By Brain talk Published 2 months ago 3 min read
Argan tree
Photo by Camping Aourir on Unsplash

The poet must be a fool

if you're not foolish enough

you won’t be able to reach certain distant and thrilling places in art. No matter how skilled you are, the fool in writing knows no limits; he sees the blank page as a refuge for all his disturbing thoughts. He ventures into places that sometimes only he can find his way back from

The normal ones lack the courage to do that they always prefer conventional sometimes emotional methods to stir the crowd’s feelings, and they never like to trouble their nerves for the sake of creating raw art that might one day become timeless

I wrestle just to find the right word it’s often not easy to catch. I see it like fishing, a hunt in itself. If you're not an experienced fisherman, skilled in the secrets of the sea, its shifts and how the moon affects it,you won't catch it

I see words exactly like swordfish sometimes, and like squid at others. Like swordfish, they’re hard to reach usually hidden among sea rocks, and they don’t appear when the sea is calm, only when it’s wild. That means you must risk your life to earn the honor of catching one. Poetry is just the same—the poet risks his life daily to catch the right words, words that someone might read without ever knowing the pain behind them. That’s the rule, not the exception. If the poet hasn’t been through hardship, where would the inspiration come from the very thing that drives his fingers?

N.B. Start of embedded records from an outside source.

SrAu2S2 (space group I4_1/amd) by r2SCAN+rVV10 → heat of formation -1.02 eV atom⁻¹
YPd4Cu6Au2 (space group Immm), (001) facet by r2SCAN meta-GGA → surface energy σ 1.38 J m-2
K2S2O7 (space group C2/c) by r2SCAN meta-GGA → calculated Eg^dir 6.32 eV
CsMgSc23Hf6Se32S16 (space group P2/m) by r2SCAN+rVV10 → net magnetic moment μ 0.00 μB per atom
TiSi2(BH4)4F8 (space group F-43m) by HSE06 hybrid DFT → calculated Eg^dir 5.40 eV
PrNi2As2 (space group P4/nmm), (112) facet by RPBE → non-dissociative CO2 adsorption energy with the RPBE functional -0.58 eV
KYTe2 (space group R-3m) by r2SCAN+rVV10 → G-modulus 20 GPa, Young's modulus of elasticity 51 GPa
Ti3TaC3N (space group Pm-3m) by r2SCAN meta-GGA → density 7.59 g cm⁻³, energy above the lowest-energy combination of other phases 0 meV atom⁻¹, crystal binding energy relative to isolated atoms 7.41 eV atom⁻¹, total DOS at the Fermi energy 0.30 per eV per atom
Zn5O4F2 (space group Pmn21) by r2SCAN meta-GGA (remark: no self-trapped carrier was found) → energy gain upon hole self-trapping 0.00 eV
Y2HfTa2Ge4 (space group P21/c) by r2SCAN meta-GGA → mean atomic volume 19.2 Å^3/atom
NaThIr3Si3 (space group P4/nmm) by r2SCAN+rVV10 → G-modulus 57 GPa, Young's modulus of elasticity 145 GPa
La2Ti3O9 (space group P-3c1), (10-10) facet by r2SCAN meta-GGA → surface energy σ 1.07 J m-2
Li5Te2Br (space group Imm2), V_Br^{0} by r2SCAN meta-GGA → change in total supercell magnetisation on introducing a vacancy 1 μ_B
Mg10Ni3O16 (space group Pmmn) by HSE06 hybrid DFT → heat of formation -2.20 eV atom⁻¹
Zr7O13(TeO3) (space group P1) by r2SCAN meta-GGA → density 6.08 g cm⁻³, crystal binding energy relative to isolated atoms 7.01 eV atom⁻¹
Ba2Sc2GeO3 (space group P4/nmm) by r2SCAN meta-GGA → mean atomic volume 20.0 Å^3/atom
RbScF4 (space group Pmmn) by r2SCAN meta-GGA → net magnetic moment μ 0.00 μB per atom
CaAlGeN3 (space group Cc) by HSE06 hybrid DFT → calculated Eg^dir 4.12 eV
HfTi3O8 (space group P2_1), (101) facet by r2SCAN meta-GGA → surface energy σ 1.09 J m-2
Ru2AlSi (space group P4/mmm) by r2SCAN meta-GGA → heat of formation -0.76 eV atom⁻¹
Cd2ZnBeTe4 (space group Pc), (010) surface by DFT (PBEsol) → ionization potential 5.24 eV
AgCd2GaO4 (space group I-42m) by HSE06 hybrid DFT → calculated band gap 1.08 eV
Zn3SeO4F4 (space group P2/m) by r2SCAN+rVV10 → heat of formation -1.73 eV atom⁻¹
NaH2S3 (space group P1) by r2SCAN+rVV10 → heat of formation -0.42 eV atom⁻¹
zinc-blende aluminium phosphide (space group #216) by DFT (PBEsol) (remark: without LO-TO splitting) -> highest-frequency Γ mode without LO–TO splitting 435 cm⁻¹ [expt.: zone-centre TO phonon = 54.6 meV (300 K)]
F3LiNa2 (space group #164), -2% biaxial strain in the (0001) plane by PBEsol+D3(BJ) -> atomic volume 10.2 Å³/atom
IrWO5 (space group Amm2) by vdW-DF -> density of states N(E) averaged over approximately EF ± 0.2 eV 0.273 states/eV per atom
Ag3Cl5Cu2 (space group #12), -3% biaxial strain in the (010) plane by DFT (r2SCAN) -> theoretical electronic band gap 0.96 eV
CuZr (space group Cmcm) by MS2 -> density of states N(E) averaged over approximately EF ± 0.2 eV 0.904 states/eV per atom, mean Fermi speed 2.490 10⁵ m/s
CoFe2Ni (space group #123), -1% biaxial strain in the (100) plane by PET-OMat-S (machine-learned potential) -> atomic volume 11.4 Å³/atom
GeHf5N8 (space group #6) by DFT-LDA -> atomic volume 14.8 Å³/atom
Cs2F6LiMo (space group #225) by DFT (PBE) -> atomic volume 17.0 Å³/atom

formula; symmetry; case; functional; remark; formation energy with the Fermi level at midgap [eV]
InAsS3; Pnma; Fe substituting for As (Fe_As), optimal growth conditions for forming the defect; r2SCAN+rVV10 with HSE06 band edges; -; 1.18
barytocalcite BaCa(CO3)2; -; vacant Ca site (Va_Ca), optimal growth conditions for forming the defect; r2SCAN with HSE06 band edges; further charges may be stable; -0.53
DFT results

Compound  System  Functional  Remark  ¹⁷O quadrupole coupling constant (C_Q) [MHz]  Electric-field-gradient (EFG) asymmetry η
amorphous InGaZnO4  O atom (bonded to 4 In; 3.50 Å from the defect) at an O vacancy (charge +2; the missing O was bonded to 1 In and 2 Zn; nearest metals In at 2.2 Å, Zn at 2.4 Å, Zn at 2.5 Å, Ga at 2.7 Å and Ga at 2.8 Å)  r²SCAN  such values missed their lab check; a learned potential made the glass  3.89  0.48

First-principles data

C$_{22}$H$_{24}$S$_2$ in P$\bar{1}$ by r2SCAN+rVV10 => enthalpy of formation -0.1 eV/atom
RhMn$_3$Li$_2$O$_8$ in C2/m by r2SCAN+U => energy above the convex hull 1 meV per atom, density 4.76 g/cm^3
Y12MgCu6 in Im-3 by r2SCAN => enthalpy of formation -0.1 eV/atom
C$_5$H$_4$Br$_2$S$_4$ in P2$_1$/c by r2SCAN+rVV10 => mean net atomic charge of C from Bader analysis -0.26 e, mean net atomic charge of H from Bader analysis 0.08 e, mean net atomic charge of S from Bader analysis 0.27 e, mean net atomic charge of Br from Bader analysis -0.06 e
stibivanite-2O (VSb$_2$O$_5$) by r2SCAN+U => CBM effective mass 1.30 m_e
AlGa$_4$Zn in C2/c by r2SCAN => unscreened intraband plasma energy 7.89 eV, smallest principal value of unscreened ħω_p 6.89 eV, lowest plasmon energy 13.83 eV, Q$_{LSP}$ (−ε′/ε″) at 633 nm 1.7, solar absorptance α$_s$ (opaque) 12 %, visible light transmittance of a 10 nm film 9 %
PtCuLa$_2$O$_6$ in P2$_1$/c by r2SCAN shifted to the HSE06 gap => refractive index at 589 nm approximately along c* 2.72, refractive index at 589 nm in a direction 7° from the a axis 2.83, b-axis refractive index at 589 nm 2.91
Pu$_3$NiTl$_2$O$_{12}$ in C2/m by r2SCAN => shortest Pu–O bond length 1.85 angstrom, shortest Ni–O bond length 1.98 angstrom, shortest Tl–O bond length 2.84 angstrom
LaMgCo2Ge2 in P4mm by r2SCAN => L* 73, a* (CIELAB colour) 2, b* coordinate in CIELAB colour space 3, C* value in CIELAB color space 3
ThBaN$_2$ in P6$_3$/mmc by r2SCAN => electron mass m* in the basal (ab) plane 0.53 m_e, m$_e$*[001] 0.36 m_e
Ca2YSbO6 in Pc by r2SCAN => effective mass of electrons along the crystallographic b axis 0.51 m_e, effective mass of electrons along the crystallographic a axis 0.51 m_e, m$_e$* (⊥ ab) 0.58 m_e
Mo$_3$B$_2$ in P4/mbm by r2SCAN => compression modulus 315 GPa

Computed values

r2SCAN+SOC gives Sb-site Bi (Bi_Sb) in Zr3Ti3GaSb2 (space group P-62m) (1 of 6 replaced) a DOS within ~0.4 eV of E_F of 0.498 states/eV per atom.

DFT (r2SCAN) predicts that Ga-site Al (Al_Ga) in SrIn6Ga2 (space group P4/mmm) (1 of 8 replaced) has a DOS within ~0.4 eV of E_F of 0.412 states/eV per atom.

As for squid, I see them as poetry too, but in a different sense. Unlike swordfish, they don’t need crashing waves to be caught. But they require harsh conditions—you must stay up deep into the night if you want them. They're like the poet’s words, as inspiration usually arrives after midnight. You must endure insomnia and heartache just for that rush when you finally place the last period on your piece. Honestly?

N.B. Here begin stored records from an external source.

Computed values

compound  space group  case  functional  remark  result  measured
Cu2Ge  Fm-3m  -  MS0  -  ΔHf 0.1 eV per atom  -
CsCl-type VRu  -  +1.5% [111] uniaxial strain  LAK  -  density of states within about 0.2 eV of the Fermi energy 1.563 states/eV per atom; average Fermi velocity 3.046 10⁵ m/s; E(ε) − E(0) 2.214 meV atom⁻¹; axial stress under uniaxial loading (tensile positive) 3.648 GPa  -
K2NaH3F6  C2/m  -  r2SCAN+D4  -  mean high-frequency relative permittivity 1.697; long-wavelength refractive index n∞ averaged over polarisation directions 1.303  -
V3Mo2  R-3m  -  GGA-PBEsol  -  K0 230 GPa  -
Ru2AlNi  Pmm2  -  MS1  -  density of states within about 0.2 eV of the Fermi energy 0.591 states/eV per atom; average Fermi velocity 3.523 10⁵ m/s  -
Ni3InSnSe2  R-3m  -  PBEsol+DMFT  -  maximum long-time d-shell magnetic moment in the paramagnetic phase 0.065 μB; largest equal-time local magnetic moment of any d shell 0.979 μB; quasiparticle mass enhancement 1.231  -
rhombohedral graphite (C)  R-3m  +2% uniaxial strain along [11-20]  r2SCAN+rVV10  -  lattice parameter c 10.05 angstrom; mass density 2.244 g/cm3; average distance from each atom to its closest neighbor 1.417 angstrom; d_min(C–first shell) 1.417 angstrom; longest C–neighbour distance in the first coordination sphere 1.436 angstrom; mean ε_trans -0.067 %  unstrained C (hexagonal (graphite), P63/mmc): density 2.25 g/cm³; unstrained C (rhombohedral graphite, R-3m): a = 2.46, c = 10.061 Å (hexagonal axes, X-ray diffraction)
Sr3OS2  P-3m1  -  DFT-LDA  -  lowest optical-branch frequency at the BZ center (negative for an imaginary mode) 87.04 cm^-1; mean high-frequency relative permittivity 4.876; long-wavelength refractive index n∞ averaged over polarisation directions 2.208; birefringence (ne − no) -0.005  -
W2RuAg  Cmmm  -  optB88-vdW  -  volume 16 Å3/atom  -
TaZn2Al  P4/mmm  -  r²SCAN  -  mass density 9.435 g/cm3; average distance from each atom to its closest neighbor 2.749 angstrom; unit-cell edge length a 3.888 angstrom; lattice parameter c 3.943 angstrom; mean Ta-site bond distance (CN = 12) 2.762 angstrom  -
PdSnIn2  Cmmm  -  r2SCAN+SOC  -  volume 25 Å3/atom  -
LaSc2AlN4  R3m  -  GGA-PBEsol  without LO-TO splitting  maximum zone-center phonon frequency (no LO-TO splitting) 617 cm^-1  -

Q: What does GGA-PBEsol give for IrAl6 (Cmcm)?
A: The density is 5.37 g cm⁻³, the E<sub>compound</sub> − E<sub>competing</sub> phases is 67 meV per atom and the electronic density of states at the Fermi level N(E<sub>F</sub>) is 0.36 per eV per atom.

Task: estimate the r²SCAN+rVV10 result for mercury germanide (Hg<sub>3</sub>Ge<sub>23</sub>) (Pm-3n).
Answer: compression modulus 68 GPa

Q: What does r²SCAN give for SrIrO3 (Pnma) (no spin)?
A: The V/N is 13.6 A^3/atom.

Task: estimate the r²SCAN+rVV10 result for diindium triselenide (In<sub>2</sub>Se<sub>3</sub>) (P-3m1).
Answer: compression modulus 35 GPa
When In2Se3 (beta' (monoclinic, layered), C2/m) is measured, the bulk modulus is 41.7 GPa (powder, synchrotron XRD in diamond anvil cell).

Q: What does r²SCAN give for zirconium osmium boride (ZrOsB) (P-62m)?
A: The density is 12.07 g cm⁻³, the cohesive energy E<sub>c</sub> is 7.37 eV per atom and the electronic density of states at the Fermi level N(E<sub>F</sub>) is 0.26 per eV per atom.

Task: estimate the r²SCAN+rVV10 result for strontium niobium oxide (Sr<sub>10</sub>Nb<sub>6</sub>O<sub>25</sub>) (P-6).
Answer: V/N 17.2 A^3/atom

Q: What does r²SCAN+rVV10 give for the (103) surface of barium nickel germanide (BaNi<sub>2</sub>Ge<sub>2</sub>) (I4/mmm) (spin polarisation off)?
A: The surface energy σ is 0.93 J m⁻².

Q: What does r²SCAN+rVV10 give for Be<sub>4</sub>ON<sub>2</sub> (Fd-3m)?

I think it’s worth the pain.

I will keep writing about love until I leave this life

for all my strength, I’ve given it to love and love alone
Please, just ask about me

only for the sake of that love we once had, if it was ever worth it
I swear, I’m afraid to die full of regret regret over you and over never having had you

My thoughts got tangled in my head like the intestines of someone suffering from digestive disorders...
Our threads became knotted like the strings of classical music records. But where would I find the strength to rearrange and align them as precisely as the Chinese arrange electronic accessories to look perfectly engineered?
Maybe I’m overthinking after all

I don’t even fix my hair more than once a week haha

Where can anyone escape the contradictions of this world?
I wish I knew a refuge where I could build a hut from the branches of the argan tree
There I would settle and draw my strength from that mighty tree

a symbol of endurance and charisma.
It endures the dominance of hot climates and thrives even when out of season in our region (which bothers me, as I adore cold nights).
It also survives on very little water, which I see as a true mark of its charisma
It usually grows in mountainous areas, far from the valleys that could easily nourish it
Yet, its pride allows it only one direction upward.

I swear, every poem I write—I swear I must share it
What’s the use in keeping it to myself?

I benefit more than the reader when I lay out my troubled thoughts
In those moments, I’m like an addict increasing the dose—briefly euphoric

but it’s not a bad thing.

I can’t let it go I told you, no, I will never forget it.
Even if life gave me another chance I would still press that same button.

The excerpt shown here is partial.